__Exercise__:
According to the reading passage on the praise of Jehoshaphat, who was Azubah's father?

START Reading passage

And there was no king in Edom; a deputy served as king.
I. THE PRAISE OF JEHOSHAPHAT.
1. He came of a good stock.
(1) He was "of the house and lineage of David." The traditions of that house were in many respects a glorious inheritance. David was a "man after God's own heart." In no instance was he found inclining to idolatry.
(2) He was the son of Asa. Of his mother we have this significant mention: "And his mother's name was Azubah, the daughter of Shilhi. And he walked in the ways of Asa his father, and departed not from it, doing that which was right in the sight of the Lord." This suggests the healthiness of his mothers moral influence. The reference here to Asa, too, is highly honourable.
(3) The blessing of pious parents is inestimable. It works beneficially in example, in precept, in solicitude. This last is most effectual in prayer to God. Those who are favoured with godly parents should praise God evermore. Wicked children of pious parents are doubly culpable.
2. He improved his advantages.
(1) He "walked in the ways of Asa his father." These were ways of righteousness. Let the children of godly parents now ask themselves whether they walk in the good ways of their ancestors.

END Reading passage
START Given data

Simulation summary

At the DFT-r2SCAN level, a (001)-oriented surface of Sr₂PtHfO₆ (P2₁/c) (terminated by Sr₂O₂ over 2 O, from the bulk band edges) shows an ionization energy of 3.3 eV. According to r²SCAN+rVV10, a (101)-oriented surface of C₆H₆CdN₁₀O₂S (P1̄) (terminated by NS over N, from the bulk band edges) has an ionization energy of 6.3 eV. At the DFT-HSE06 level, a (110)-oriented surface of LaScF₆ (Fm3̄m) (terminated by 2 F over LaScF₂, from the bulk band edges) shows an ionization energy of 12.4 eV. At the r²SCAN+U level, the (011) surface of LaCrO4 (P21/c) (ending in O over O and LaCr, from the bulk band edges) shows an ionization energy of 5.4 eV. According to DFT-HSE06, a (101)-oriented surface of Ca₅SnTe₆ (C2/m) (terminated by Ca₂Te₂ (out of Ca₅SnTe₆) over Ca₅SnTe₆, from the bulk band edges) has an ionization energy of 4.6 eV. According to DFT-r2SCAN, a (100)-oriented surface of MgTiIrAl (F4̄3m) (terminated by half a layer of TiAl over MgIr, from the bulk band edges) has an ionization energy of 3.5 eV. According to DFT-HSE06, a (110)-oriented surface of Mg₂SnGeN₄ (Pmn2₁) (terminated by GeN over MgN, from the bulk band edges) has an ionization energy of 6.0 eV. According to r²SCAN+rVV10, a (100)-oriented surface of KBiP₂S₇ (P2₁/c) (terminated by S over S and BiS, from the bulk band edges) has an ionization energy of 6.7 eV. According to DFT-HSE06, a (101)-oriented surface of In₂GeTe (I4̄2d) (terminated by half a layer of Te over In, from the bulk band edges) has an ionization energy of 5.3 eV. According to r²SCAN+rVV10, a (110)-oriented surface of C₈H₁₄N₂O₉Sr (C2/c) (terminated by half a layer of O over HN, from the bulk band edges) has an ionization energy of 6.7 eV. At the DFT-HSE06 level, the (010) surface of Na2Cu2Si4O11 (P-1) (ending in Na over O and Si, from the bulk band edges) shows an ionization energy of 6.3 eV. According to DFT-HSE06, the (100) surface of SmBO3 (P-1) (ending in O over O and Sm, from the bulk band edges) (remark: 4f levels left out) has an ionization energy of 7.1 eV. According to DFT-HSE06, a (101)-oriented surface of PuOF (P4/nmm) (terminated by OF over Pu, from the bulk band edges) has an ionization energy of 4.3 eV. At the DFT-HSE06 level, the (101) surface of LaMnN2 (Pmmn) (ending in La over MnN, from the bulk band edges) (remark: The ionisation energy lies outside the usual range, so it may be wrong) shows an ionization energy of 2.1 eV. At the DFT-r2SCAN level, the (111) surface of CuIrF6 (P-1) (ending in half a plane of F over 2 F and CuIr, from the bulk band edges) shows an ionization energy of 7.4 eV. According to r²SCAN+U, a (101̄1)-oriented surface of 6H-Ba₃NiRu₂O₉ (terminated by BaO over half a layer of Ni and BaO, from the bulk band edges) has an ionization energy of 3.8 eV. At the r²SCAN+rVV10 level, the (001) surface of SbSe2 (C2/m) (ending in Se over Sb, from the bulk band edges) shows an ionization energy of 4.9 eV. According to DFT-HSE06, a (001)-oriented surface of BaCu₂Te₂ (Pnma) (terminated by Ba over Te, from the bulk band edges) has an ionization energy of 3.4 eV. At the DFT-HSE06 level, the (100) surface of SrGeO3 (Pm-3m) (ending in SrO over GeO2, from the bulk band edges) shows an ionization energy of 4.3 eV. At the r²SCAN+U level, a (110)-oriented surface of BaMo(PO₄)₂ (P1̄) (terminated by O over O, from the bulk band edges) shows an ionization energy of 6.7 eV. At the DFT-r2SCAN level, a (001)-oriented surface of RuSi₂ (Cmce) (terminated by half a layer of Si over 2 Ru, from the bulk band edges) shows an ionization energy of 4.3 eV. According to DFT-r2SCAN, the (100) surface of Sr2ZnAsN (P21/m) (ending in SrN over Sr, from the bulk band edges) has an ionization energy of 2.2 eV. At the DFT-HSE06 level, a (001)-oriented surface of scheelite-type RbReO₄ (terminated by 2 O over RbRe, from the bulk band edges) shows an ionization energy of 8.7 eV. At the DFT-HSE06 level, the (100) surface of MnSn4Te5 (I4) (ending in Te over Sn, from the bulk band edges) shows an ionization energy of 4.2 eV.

END Given data

__Completed exercise__:
Shilhi